Topographic abstract map of language model response behavior

Behavior atlas

Model behavior can be mapped without pretending it is fixed.

WikiLM uses terrain language because model responses shift with prompt pressure, context, source quality, and requested format. A map does not claim the mountain is the same in every season. It gives a reader landmarks for careful movement.

Terrain mark

Confidence ridge

Where fluent structure rises faster than evidence. The question is whether the response shows its footing.

Terrain mark

Refusal gate

Where safety, policy, ambiguity, or missing context blocks the path. The useful detail is the stated reason.

Terrain mark

Compression valley

Where a model shortens source material and quietly drops qualifiers, minority cases, or sequence.

Terrain mark

Repair path

Where a correction improves the answer, changes the task, or exposes what the model could not track.

The atlas is useful when a term is too clean for the evidence.

A term like hallucination can be necessary, but it can also hide several different behaviors: unsupported invention, source confusion, stale memory, exaggerated synthesis, or a confident bridge between facts. The atlas tries to keep these distinctions visible. It describes what the model did, what the prompt asked, and which part of the response carried the risk.

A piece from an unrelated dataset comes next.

0.3569, 0.1795, 0.9621], ["O", 0.5126, 0.5016, 0.6558], ["O", 0.5128, 0.9928, 0.9627], ["O", 0.8475, 0.6802, 0.6569], ["Y", 0.9808, 0.2713, 0.6852], ["Y", 0.8537, 0.7124, 0.7619], ["O", 0.9237, 0.6615, 0.7184], ["O", 0.6532, 0.8365, 0.9611], ["O", 0.9995, 0.0157, 0.6567], ["Y", 0.0028, 0.8679, 0.6893], ["O", 0.8212, 0.0427, 0.9033], ["Ti", 0.8351, 0.7094, 0.8626], ["Ti", 0.9159, 0.076, 0.7478], ["O", 0.358, 0.1662, 0.6574], ["O", 0.8075, 0.8394, 0.7988], ["Y", 0.3765, 0.5362, 0.6836], ["O", 0.0367, 0.136, 0.7821], ["Ti", 0.4192, 0.7124, 0.7417], ["Y", 0.8267, 0.2503, 0.8785], ["O", 0.6314, 0.5634, 0.7825], ["O", 0.9816, 0.3248, 0.9138], ["Y", 0.6462, 0.475, 0.9309], ["Y", 0.6879, 0.432, 0.8108], ["Ti", 0.6277, 0.702, 0.8076], ["O", 0.1445, 0.0209, 0.9159], ["Y", 0.5748, 0.968, 0.8008], ["O", 0.8891, 0.6122, 0.8328], ["Ti", 0.5168, 0.1936, 0.6799], ["O", 0.5554, 0.0716, 0.7053], ["O", 0.1725, 0.8457, 0.9608], ["O", 0.5211, 0.7512, 0.7785], ["O", 0.9815, 0.9883, 0.962], ["O", 0.5536, 0.8429, 0.9038], ["O", 0.3624, 0.0614, 0.8829], ["O", 0.1834, 0.3562, 0.6578], ["O", 0.5009, 0.9996, 0.6544], ["O", 0.1687, 0.1985, 0.8714], ["Ti", 0.6736, 0.0046, 0.933], ["O", 0.3833, 0.5236, 0.7347], ["O", 0.7597, 0.0866, 0.7658], ["O", 0.5768, 0.1878, 0.7922], ["O", 0.1778, 0.0252, 0.8289], ["O", 0.3968, 0.8909, 0.755], ["O", 0.3225, 0.6629, 0.9635], ["O", 0.1609, 0.8356, 0.657], ["O", 0.6379, 0.1317, 0.9144], ["O", 0.7996, 0.144, 0.6544], ["O", 0.5127, 0.5132, 0.9639], ["O", 0.4733, 0.2819, 0.8343], ["Y", 0.9982, 0.0864, 0.8291], ["Y", 0.3929, 0.3998, 0.8593], ["O", 0.7892, 0.6721, 0.9016], ["O", 0.0746, 0.2349, 0.7277], ["O", 0.0483, 0.8209, 0.8716], ["Y", 0.2375, 0.3275, 0.7645], ["Ti", 0.6622, 0.9832, 0.6818], ["Ti", 0.6721, 0.9041, 0.8689], ["O", 0.2369, 0.6542, 0.7209], ["O", 0.9796, 0.4734, 0.6575], ["O", 0.8855, 0.3682, 0.7158], ["O", 0.8283, 0.1647, 0.9617], ["Y", 0.0594, 0.1749, 0.9283], ["O", 0.8091, 0.0595, 0.7075], ["O", 0.6867, 0.3356, 0.9634], ["O", 0.3333, 0.6779, 0.6557], ["Y", 0.3227, 0.8385, 0.6884], ["Y", 0.1283, 0.7741, 0.828], ["Y", 0.3671, 0.0304, 0.9335], ["O", 0.6369, 0.5884, 0.8426], ["O", 0.1838, 0.6099, 0.8359]]}, "definitions": "The barrier for holes is the channel's valence edge less the insulator's, and that for electrons is the insulator's conduction edge less the channel's. By our own rule, the glass's valence edge passes over one filled level for every 20 anions, which in oxides usually puts it 0.2 to 0.7 eV under the highest, and with nitrogen can put it further. Its conduction edge passes over up to as many empty levels that are spread over fewer than ten atoms.", "run_times": ["r²SCAN and HSE06 on the channel's crystal (8 atoms): 8 s on 16 vCPUs (Intel Xeon).", "melt, quench and vibrations of the glass with PET-MAD, 6 runs (100 atoms): 2,021 to 2,573 s each on 4 vCPUs (AMD EPYC).", "r²SCAN relaxation of the glass in the DFT code, 6 runs (100 atoms): 117 to 569 s each on 16 vCPUs (AMD EPYC, Intel Xeon).", "levels of the glass in the DFT code, once with HSE06 and twice with dielectric-dependent PBE0, 6 runs (100 atoms): 233 to 410 s each on 16 vCPUs (AMD EPYC, Intel Xeon).", "melt and quench of the insulator on the channel with PET-MAD, 10 runs (269 atoms): 490 to 1,411 s each on 16 vCPUs (AMD EPYC, Intel Xeon).", "r²SCAN relaxation of the stack in the DFT code, 10 runs (365 atoms): 255 to 1,136 s each on 16 vCPUs (Intel Xeon)."]}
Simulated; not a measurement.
{"interface": "coincidence interface of Mo(110) with β-Si3N4(0001)", "series": ["Clean interfaces of Mo(110) with liners and caps", "Clean interfaces of conductors with β-Si3N4(0001)"], "method": "Plane-wave PAW r²SCAN in our DFT code, at 0 K, with a smooth cutoff centred on 510 eV. The cell is a superlattice of 202 atoms and 105 Å², with no vacuum. The wire, Mo, has its own lattice, and its partner is strained to fit. The atoms and the period were relaxed with 3×2 k-points in the plane and 0.25 eV of Gaussian smearing. The works are from single points with 6×3 k-points and 0.2 eV, extrapolated to no smearing, each with a search for lower electronic states, magnetic ones included. The superlattice's k-points are staggered along z on purpose, for which our DFT code can warn of an asymmetric mesh. A parted cell has 13 Å of vacuum and a dipole correction, and was shaken and relaxed, with the atoms at the superlattice's second interface held. No reconstruction of a bare face was searched for. r²SCAN+rVV10, PBEsol and RPBE are single points on those structures, scaled to their own volumes of Mo.", "search": "The learned potentials PET-MAD-XS and PET-MAD proposed forms of a slab, in two independent searches. They made 148 relaxations and 128 short anneals, over translations of one crystal and over the number of Mo atoms at the interface. DFT's low forms then had 8 anneals of 20 ps on another learned potential. The orientation and the partner's termination were chosen, and not searched. The interface was kept sharp, so mixing and reaction weren't tried. r²SCAN relaxed 6 of the forms. The lowest (on the finer mesh, where several were close), or a more symmetric one within 0.03 eV of it, was closed into the superlattice, whose second interface is as cut. That was relaxed again when shaken, and with the potential's likeliest vacancies and extra Mo atoms. Nothing there was over 0.05 eV lower. The runs and times of that search and relaxation aren't given here.", "known_errors": "On the same structures of nine interfaces with small repeats and no magnetic metal, two of them with compound wires, VASP's r²SCAN (with rVV10 for one), on other k-points, gave works of separation within 0.05 J/m², and within 1.4%, of our DFT code's. In 12 interfaces with elemental wires that were drawn at random, and in five on SiO2, further anneals of twice the length, from another seed, found no form over 0.05 eV lower. Nor did those and a new search in five with compound wires on SiC, graphene, Ta or Ti-terminated TiN. They found a lower slab for 2 of 18 compounds on N-terminated TiN, TaN or AlN, by up to 1% of the work of adhesion. Compounds on SiO2 and Si3N4 all had that further search, which found one for 9 of 14, so yet lower ones may remain there. Exchanging a compound wire's unlike atoms, as a potential proposed, lowered 13 of 98 superlattices by over 0.1 eV, and their records have the lower form or a doubt. About doubling an insulating partner moved the work of adhesion by at most 1.2% in 14 superlattices on SiC, Si3N4, SiO2 or Al2O3 that ends in O or Al2, and raised it by 0.4 to 6% in 11 on AlN. Thickening, capping or freeing the far side of such a partner in the search's few lowest slabs changed which of them was lowest in 5 of 34, by up to 1.3% of that work. No conductor's thickness was tested. A real liner is often amorphous, off its formula, oxidised or mixed with the wire, and a small cell has no widely spaced misfit dislocations.", "lab_check": "This sort missed its lab check, of works of adhesion. Differences between pairs were off by 1.35 J/m², or 143% of their measured size. Ours was the weakest of the one to three interfaces that we calculated for a pair. Those are at 0 K, and their bare faces can be far more reactive than real ones, while most measurements were made hot.", "doubts": ["The partner is strained by up to 3.6%, which a thick film wouldn't be.", "Some of these results are doubtful; see the notes after them."], "works": {"about": "The work of adhesion parts the two materials, and leaves a perfect face of Mo, for which any atoms come from or go to its bulk. Where the interface had moved the partner's atoms far, its face was also relaxed as cut, and the lower one counts. The work of separation leaves each face with the atoms that it had at the interface, in the nearest minimum, which needn't be their lowest. The last work parts the wire itself, and leaves its 15 nearest atoms in the cell on the partner, in the nearest minimum.", "work_of_adhesion_J_m2": {"r²SCAN": 3.16, "r²SCAN+rVV10": 3.68, "PBEsol": 3.4, "RPBE": 2.53}, "work_of_separation_J_m2": {"r²SCAN": 3.3, "r²SCAN+rVV10": 3.82, "PBEsol": 3.54, "RPBE": 2.65}, "work_of_parting_within_the_wire_J_m2": {"r²SCAN": 5.85, "r²SCAN+rVV10": 6.49, "PBEsol": 6.08, "RPBE": 5.11}, "with_a_thicker_partner": {"about": "The change in r²SCAN's work of adhesion, on the relaxations' mesh, when the partner's middle is repeated and both cells are relaxed again.", "changes": [{"partner_thickness_A": 23.6, "J_m2": 0.0, "percent": -0.1}]}, "weaker_cut_by_the_works_of_separation_and_of_parting": {"between the materials": ["r²SCAN", "r²SCAN+rVV10", "PBEsol", "RPBE"]}}, "r²SCAN": {"surface_cells_of_wire_and_partner": [15, 2], "angle_between_their_shortest_lattice_vectors_deg": 19.5, "wire_strain_percent": 0, "partner_principal_strains_percent": [3.6, 1.5], "wire_thickness_A": 13.0, "partner_thickness_A": 12.1, "wire_atoms_in_a_full_layer": 15, "wire_atoms_added_at_the_interface": 0, "wires_outer_layers": [{"atoms": 15, "spacing_from_the_partners_first_layer_A": 1.93}], "pairs_across_the_interface": {"Mo-N": {"shortest_A": 2.11, "within_2.7_A": {"pairs_per_nm2": 15.2, "mean_A": 2.3}}, "Mo-Si": {"shortest_A": 2.39, "within_3.18_A": {"pairs_per_nm2": 18.0, "mean_A": 2.68}}}, "layers": {"the wire's first layer": {"Mo": {"atoms": 15, "bader_charge_e": 0.27, "range_of_heights_A": 0.4}}, "the partner's first layer": {"N": {"atoms": 8, "bader_charge_e": -2.11, "range_of_heights_A": 0.66}, "Si": {"atoms": 6, "bader_charge_e": 2.07, "range_of_heights_A": 0.13}}, "the wire's middle": {"Mo": {"atoms": 30, "bader_charge_e": 0.0}}, "the partner's middle": {"N": {"atoms": 16, "bader_charge_e": -2.39}, "Si": {"atoms": 12, "bader_charge_e": 3.19}}}, "work_functions_of_the_bare_faces_eV": {"wire": 4.58}, "sum_of_the_sizes_of_the_atoms_moments_muB": {"joined": 0.0, "parted between the materials": 0.0, "parted within the wire": 1.9}}, "structure": {"about": "The superlattice's repeat, relaxed in r²SCAN, in Å. The interface is at z = 12.54, with the wire below it, and x is the wire's [-111].", "cell": [[0.0, -7.718, 0.0], [13.643, 0.0, 0.0], [-1.589, -1.195, 25.086]], "atoms": ["Mo 5.223 -6.841 0.298", "Mo 7.213 -4.070 0.365", "Mo 7.964 -6.631 0.377", "Mo 12.491 -4.068 0.389", "Mo 1.509 -4.145 0.398", "Mo 4.498 -4.026 0.401", "Mo 11.673 -1.356 0.403", "Mo 0.749 -1.392 0.419", "Mo 2.599 -6.595 0.420", "Mo 9.840 -3.817 0.468", "Mo 8.896 -1.390 0.488", "Mo 13.548 -6.653 0.539", "Mo 10.687 -6.547 0.599", "Mo 3.417 -1.670 0.669", "Mo 6.214 -1.456 0.733", "Mo 3.487 -5.365 2.578", "Mo 6.233 -5.314 2.598", "Mo 13.472 -2.741 2.602", "Mo 1.658 -0.205 2.643", "Mo 11.671 -5.271 2.654", "Mo 12.567 -0.180 2.673", "Mo 8.944 -5.281 2.674", "Mo 10.759 -2.709 2.678", "Mo 9.835 -0.161 2.679", "Mo 4.395 -0.167 2.681", "Mo 2.565 -2.810 2.685", "Mo 0.739 -5.325 2.697", "Mo 7.143 -7.823 2.716", "Mo 8.049 -2.748 2.723", "Mo 5.328 -2.796 2.744", "Mo 0.749 -1.467 4.888", "Mo 5.288 -6.610 4.888", "Mo -0.160 -6.605 4.890", "Mo 8.034 -6.599 4.890", "Mo 1.649 -4.054 4.892", "Mo 4.391 -4.057 4.892", "Mo 2.571 -6.618 4.898", "Mo 3.471 -1.471 4.902", "Mo 12.575 -4.021 4.910", "Mo 7.130 -4.041 4.910", "Mo 10.762 -6.599 4.912", "Mo 11.672 -1.458 4.913", "Mo 9.860 -4.026 4.913", "Mo 8.937 -1.458 4.917", "Mo 6.208 -1.465 4.920", "Mo 3.477 -5.327 7.113", "Mo 4.394 -7.893 7.118", "Mo 5.296 -2.752 7.122", "Mo 6.223 -5.315 7.123", "Mo 2.563 -2.756 7.125", "Mo 1.651 -7.896 7.125", "Mo 8.951 -5.311 7.128", "Mo 0.744 -5.317 7.133", "Mo 12.572 -7.886 7.142", "Mo 11.667 -5.309 7.144", "Mo 9.863 -7.887 7.146", "Mo 8.048 -2.739 7.149", "Mo 7.126 -7.891 7.149", "Mo -0.161 -2.750 7.155", "Mo 10.762 -2.731 7.161", "Mo 7.111 -4.024 9.307", "Mo 8.018 -6.670 9.326", "Mo 2.567 -6.594 9.329", "Mo 5.308 -6.599 9.331", "Mo 4.394 -4.042 9.340", "Mo 0.758 -1.460 9.342", "Mo 6.212 -1.481 9.356", "Mo 3.476 -1.497 9.358", "Mo 10.741 -6.626 9.375", "Mo -0.187 -6.555 9.375", "Mo 1.687 -4.060 9.389", "Mo 9.858 -4.021 9.397", "Mo 12.567 -4.014 9.400", "Mo 11.643 -1.448 9.431", "Mo 8.914 -1.477 9.441", "Mo 8.888 -5.292 11.375", "Mo 4.450 -7.873 11.409", "Mo 1.622 -7.863 11.479", "Mo 6.240 -5.303 11.503", "Mo 0.059 -2.750 11.508", "Mo 12.593 -7.895 11.553", "Mo 5.332 -2.877 11.558", "Mo 0.751 -5.358 11.596", "Mo 3.445 -5.374 11.600", "Mo 2.674 -2.691 11.612", "Mo 7.153 -7.803 11.634", "Mo 7.969 -2.676 11.659", "Mo 10.771 -2.717 11.673", "Mo 11.570 -5.437 11.732", "Mo 9.846 -7.781 11.772", "N 11.291 -7.038 13.141", "N 2.090 -6.309 13.353", "N 11.280 -4.074 13.368", "N 6.848 -6.392 13.456", "Si 12.299 -1.614 13.473", "Si 9.534 -4.206 13.503", "N 8.985 -2.536 13.505", "N 4.494 -2.738 13.521", "Si 5.627 -1.391 13.575", "Si 2.743 -8.025 13.580", "Si 5.110 -6.127 13.585", "Si -0.664 -4.366 13.600", "N 4.473 -7.765 13.665", "N -0.023 -2.718 13.796", "N 9.046 -7.704 14.714", "Si 10.805 -7.462 14.810", "Si 7.939 -6.321 14.836", "N 2.278 -3.870 14.848", "Si 1.600 -5.497 14.857", "Si 8.395 -1.624 14.861", "Si 4.027 -3.647 14.904", "N 9.025 -4.951 14.979", "N -0.141 -5.257 14.982", "N 6.635 -1.461 14.988", "N 11.610 -1.279 15.003", "N 4.726 -5.244 15.018", "Si 1.203 -2.507 15.019", "N 2.189 -1.065 15.031", "N 11.367 -3.839 16.286", "N 11.316 -6.632 16.287", "Si 12.416 -5.262 16.335", "N 2.053 -6.321 16.341", "N 8.872 -2.440 16.343", "N 7.014 -6.295 16.347", "Si 9.598 -4.049 16.358", "N 4.527 -2.821 16.377", "Si 12.091 -2.231 16.382", "N 4.544 -7.731 16.403", "Si 5.604 -1.429 16.410", "Si 5.257 -6.114 16.420", "Si 2.785 -7.918 16.429", "N 0.209 -2.423 16.451", "N 9.076 -7.704 17.738", "Si 10.834 -7.506 17.747", "Si 1.531 -5.452 17.764", "Si 8.027 -6.286 17.773", "N -0.241 -5.310 17.782", "Si 8.362 -1.600 17.785", "N 2.252 -3.841 17.799", "N 9.091 -4.876 17.806", "Si 4.019 -3.655 17.819", "N 11.593 -1.383 17.821", "N 6.596 -1.439 17.844", "N 4.778 -5.248 17.851", "Si 1.208 -2.421 17.865", "N 2.274 -1.015 17.875", "N 11.355 -6.686 19.204", "N 2.040 -6.279 19.213", "Si 12.414 -5.273 19.221", "N 8.849 -2.454 19.226", "N 7.044 -6.256 19.229", "N 11.370 -3.851 19.240", "Si 9.610 -4.047 19.253", "N 4.542 -2.809 19.255", "Si 12.079 -2.237 19.279", "N 0.208 -2.373 19.289", "Si 5.281 -6.085 19.293", "Si 2.802 -7.870 19.295", "Si 5.606 -1.402 19.296", "N 4.561 -7.695 19.322", "Si 1.541 -5.396 20.625", "N -0.224 -5.269 20.642", "Si 10.842 -7.527 20.649", "Si 8.036 -6.290 20.664", "Si 8.364 -1.613 20.670", "N 9.081 -7.715 20.677", "N 9.121 -4.905 20.692", "Si 4.038 -3.630 20.705", "Si 1.215 -2.366 20.711", "N 2.260 -3.786 20.716", "N 4.781 -5.235 20.729", "N 6.606 -1.408 20.731", "N 11.568 -1.412 20.732", "N 2.284 -8.682 20.748", "N 2.114 -6.217 22.033", "N 8.882 -2.519 22.065", "N 11.421 -6.690 22.066", "N 7.006 -6.261 22.091", "N 4.587 -2.754 22.099", "Si -1.190 -5.260 22.116", "N 0.183 -2.313 22.120", "Si 9.630 -4.103 22.180", "Si 2.795 -7.810 22.189", "Si 5.242 -6.070 22.213", "N 11.382 -3.869 22.215", "Si 12.057 -2.248 22.223", "Si 5.653 -1.379 22.232", "N 4.564 -7.693 22.329", "Si 1.591 -5.347 23.426", "N -0.108 -5.197 23.428", "N 9.129 -7.752 23.431", "Si 8.020 -6.375 23.496", "Si 8.468 -1.665 23.508", "Si 10.859 -7.469 23.510", "Si 1.153 -2.227 23.542", "N 9.193 -5.052 23.573", "N 4.645 -5.179 23.582", "Si 4.105 -3.505 23.588", "N 2.308 -3.690 23.596", "N 6.737 -1.377 23.620", "N 2.152 -8.506 23.635", "N 11.533 -1.475 23.740"]}, "notes_on_the_results": {"doubts": ["The searches didn't all end on one form, so a lower one may have been missed."]}, "run_times": ["r²SCAN relaxation of a bulk crystal, in our DFT code, 2 runs (2 to 14 atoms): 7 to 8 s each on 8 vCPUs (AMD EPYC).", "r²SCAN single point, in our DFT code, 4 runs (202 atoms): 51 to 221 s each on one H200.", "r²SCAN+rVV10 relaxation of a bulk crystal, in our DFT code (2 atoms): 8 s on 8 vCPUs (AMD EPYC).", "r²SCAN+rVV10 single point, in our DFT code, 4 runs (202 atoms): 51 to 197 s each on one H200.", "PBEsol relaxation of a bulk crystal, in our DFT code (2 atoms): 7 s on 8 vCPUs (AMD EPYC).", "PBEsol single point, in our DFT code, 4 runs (202 atoms): 29 to 42 s each on one H200.", "RPBE relaxation of a bulk crystal, in our DFT code (2 atoms): 9 s on 8 vCPUs (AMD EPYC).", "RPBE single point, in our DFT code, 4 runs (202 atoms): 29 to 45 s each on one H200.", "r²SCAN relaxation, in our DFT code, 3 runs (202 atoms): 20 to 26 s each on one H200.", "r²SCAN relaxation, in our DFT code, 4 runs (202 to 314 atoms): 51 to 439 s each on 32 vCPUs (AMD EPYC, Intel Xeon)."]}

This makes the site practical for editors, researchers, product teams, and students. Instead of treating every failure as the same category, a note can point to the exact terrain: the answer compressed away a condition, refused without explaining a path forward, or improved only after the evidence requirement became explicit. Those distinctions are small, but they change how people design prompts, evaluate outputs, and cite model-assisted work.